Hardy was one of four Republicans on the state board who joined with four Democrats on June 14 in voting to reject the application of Soner Tarim to open new charter schools in Austin.

(Tarim owns Unity School Services which has management contracts with Woodland Prep in Washington County and LEAD Academy in Montgomery.)

While she does not oppose all charter schools, she has great reservations about Tarim’s record with charters and his motivation for being involved in education.

This was apparent on June 14 when she asked Tarim if his schools used Common Core standards, which, by Texas law, is illegal there.

Tarim assured her that they did not and even said that Common Core was a “dirty word” and that his standards were “all Texas.”  Then Hardy pointed out that Harmony charters, where Tarim was CEO for years, received a $30 million “Race to The Top” grant from the U.S. Department of Education and that in order to get this money, the recipient had to use Common Core.

Suddenly, Tarim looked like the cat that was caught swallowing the canary.

When I explained to Hardy that Tarim is involved with Woodland Prep and LEAD Academy, she was dumbfounded and wondered how well folks in Alabama have done their homework.

Lots of people in Alabama wonder the same thing.

Supposedly the staff of the state charter commission made one phone call to Texas to vet Tarim.  It’s for sure they did not call Pat Hardy.

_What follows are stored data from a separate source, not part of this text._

Machine-learning estimates, not calculations

According to estimated r²SCAN+rVV10, the cubic vanadium dihydride (111)/orthorhombic BiTi8O7(010) interface has a work of separation of 1.88 J m⁻².
According to estimated r²SCAN+rVV10, the orthorhombic dinickel germanide (101)/orthorhombic BiTi8O7(010) interface has a work of separation of 2.38 J m⁻².
According to estimated r²SCAN+rVV10, the β-Mn-type Mo3Al2C(110)/bcc sodium(110) interface has a work of separation of 1.35 J m⁻².
According to estimated r²SCAN+rVV10, Cmcm ScGe(010) on R-3m Th3N4(0001) (remark: this method failed a lab check: work of separation) has a work of separation of 1.53 J m⁻².
According to estimated r²SCAN+rVV10, the hexagonal titanium(0001)/tetragonal bismuth oxyfluoride (001) interface (remark: this method failed a lab check: work of separation) has a work of separation of 2.55 J m⁻².
At the estimated r²SCAN+rVV10 level, I222 Ag2BaSnSe4(010) on Immm Sr2PdO3(001) shows a work of separation of 0.35 J m⁻².
According to estimated r²SCAN+rVV10, the α-Ti2Se(010)/rhombohedral aluminum carbide (0001) interface (remark: this method failed a lab check: work of separation) has a work of separation of 1.78 J m⁻².
At the estimated r²SCAN+rVV10 level, the orthorhombic Rb2PtS2(001)/hexagonal cadmium selenide (11-20) interface shows a work of separation of 0.33 J m⁻².
According to estimated r²SCAN+rVV10, the hexagonal SrCuAs(10-10)/rock-salt lithium fluoride (100) interface has a work of separation of 0.28 J m⁻².
At the estimated r²SCAN+rVV10 level, the cubic LaRu2(111)/cubic Li2AgSb(110) interface (remark: this method failed a lab check: work of separation) shows a work of separation of 1.69 J m⁻².
At the estimated r²SCAN+rVV10 level, R-3m LiCoO2(10-14) on I-4 Cu2ZnSnS4(001) shows a work of separation of 0.9 J m⁻².
At the estimated r²SCAN+rVV10 level, the L10 platinum manganese (110)/hexagonal NbAu2(10-10) interface shows a work of separation of 4.09 J m⁻².
At the estimated r²SCAN+rVV10 level, antimony(0001) bonded to ζ-Fe2N-type dimolybdenum carbide (101) (remark: this method has passed no lab check, and failed one on pairs that react) shows a work of separation of 1.99 J m⁻².
At the estimated r²SCAN+rVV10 level, the orthorhombic Ru5Si3(010)/tetragonal dicobalt boride (101) interface shows a work of separation of 4.22 J m⁻².
According to estimated r²SCAN+rVV10, Fm-3m Ca(111) on Cmcm HfTe5(010) has a work of separation of 1.89 J m⁻².
According to estimated r²SCAN+rVV10, P63/mmc NiAs(10-10) on P42/mnm IrO2(100) has a work of separation of 1.91 J m⁻².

The following values are all machine-learning estimates of the named functional's results, rather than calculations or measurements. Some random noise has been added.

The ML-DFT-HSE06 number for the interstitial binding energy (relative to the existing neutral cluster and a distant neutral interstitial, positive if bound) of the defect in α-Ge made by adding a single lithium interstitial to a monovacancy with two P substituted in its first shell is 2.4 eV.
Entry for a monovacancy with three In substituted in its first shell in α-Ge after capturing an interstitial platinum atom (remark: all defects neutral): ML-DFT-HSE06 incremental interstitial binding energy = 1.95 eV.
Q: What is the ML-r²SCAN+rVV10 relaxed separation work (lower of the values for leaving the impurity on the film or on the substrate) for La2O3(0001) coated with Mo(110), with 13.1 titanium atoms per square nanometre at the boundary (remark: this method failed a lab check: a work of adhesion's change between two substrates)? A: 2.3 J/m2.
Applied to the N_Si substitutional defect at the interface that Si(110) forms with Pt7Cu (remark: an idealized interface), ML-DFT-r2SCAN gives the segregation energy (dopant energy at the best interface site minus that inside the semiconductor) as -3.0 eV.
The ML-DFT-r2SCAN prediction for the work of separation (relaxed separated slabs minus the joined interface, per unit area, with the impurity on its preferred side) of RuO2(100) covered first with oxygen at 4.1 atoms per nm² and then with CuPd(110) (remark: not checked against measurements) is 1.6 J/m2.
Rough figures, taken from calculations and perturbed at random

approximate HSE06 run on α-Al2O3, first-neighbour pair formed by C on the O sublattice and the Ti-on-Al substitution (remark: C_O–Ti_Al(+5) may not be converged; C_O–Ti_Al(+4) may not be converged) finished: thermodynamic +5/+4 level above the valence band = 0.96 eV
approximate HSE06 run on 3C-SiC (space group F-43m), vacancy of C next to a vacancy of C finished: transition level above valence band (+4/+3) = 0.57 eV
approximate HSE06 run on HfO2 (space group Pca21), complex of Mg substituting for Hf and Sc substituting for Hf finished: thermodynamic 0/-1 level above the valence band = 0.9 eV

Anyone who listened on June 7 when Tarim appeared before the charter commission would have to join Hardy in being skeptical of him. Time after time, both he and Woodland Prep supporters, gave out false information and were never challenged.

In fact, at the state school board work session on June 13, an assistant state superintendent who attended the charter commission meeting, talked about what a good job the commission did in questioning Woodland Prep.

He even stressed that a commission member “read the riot act” to Woodland Prep that they could not miss deadlines.  This is amazing in light of the deadlines they have already missed—and not been held accountable.

It would all be laughable—if it wasn’t involving children.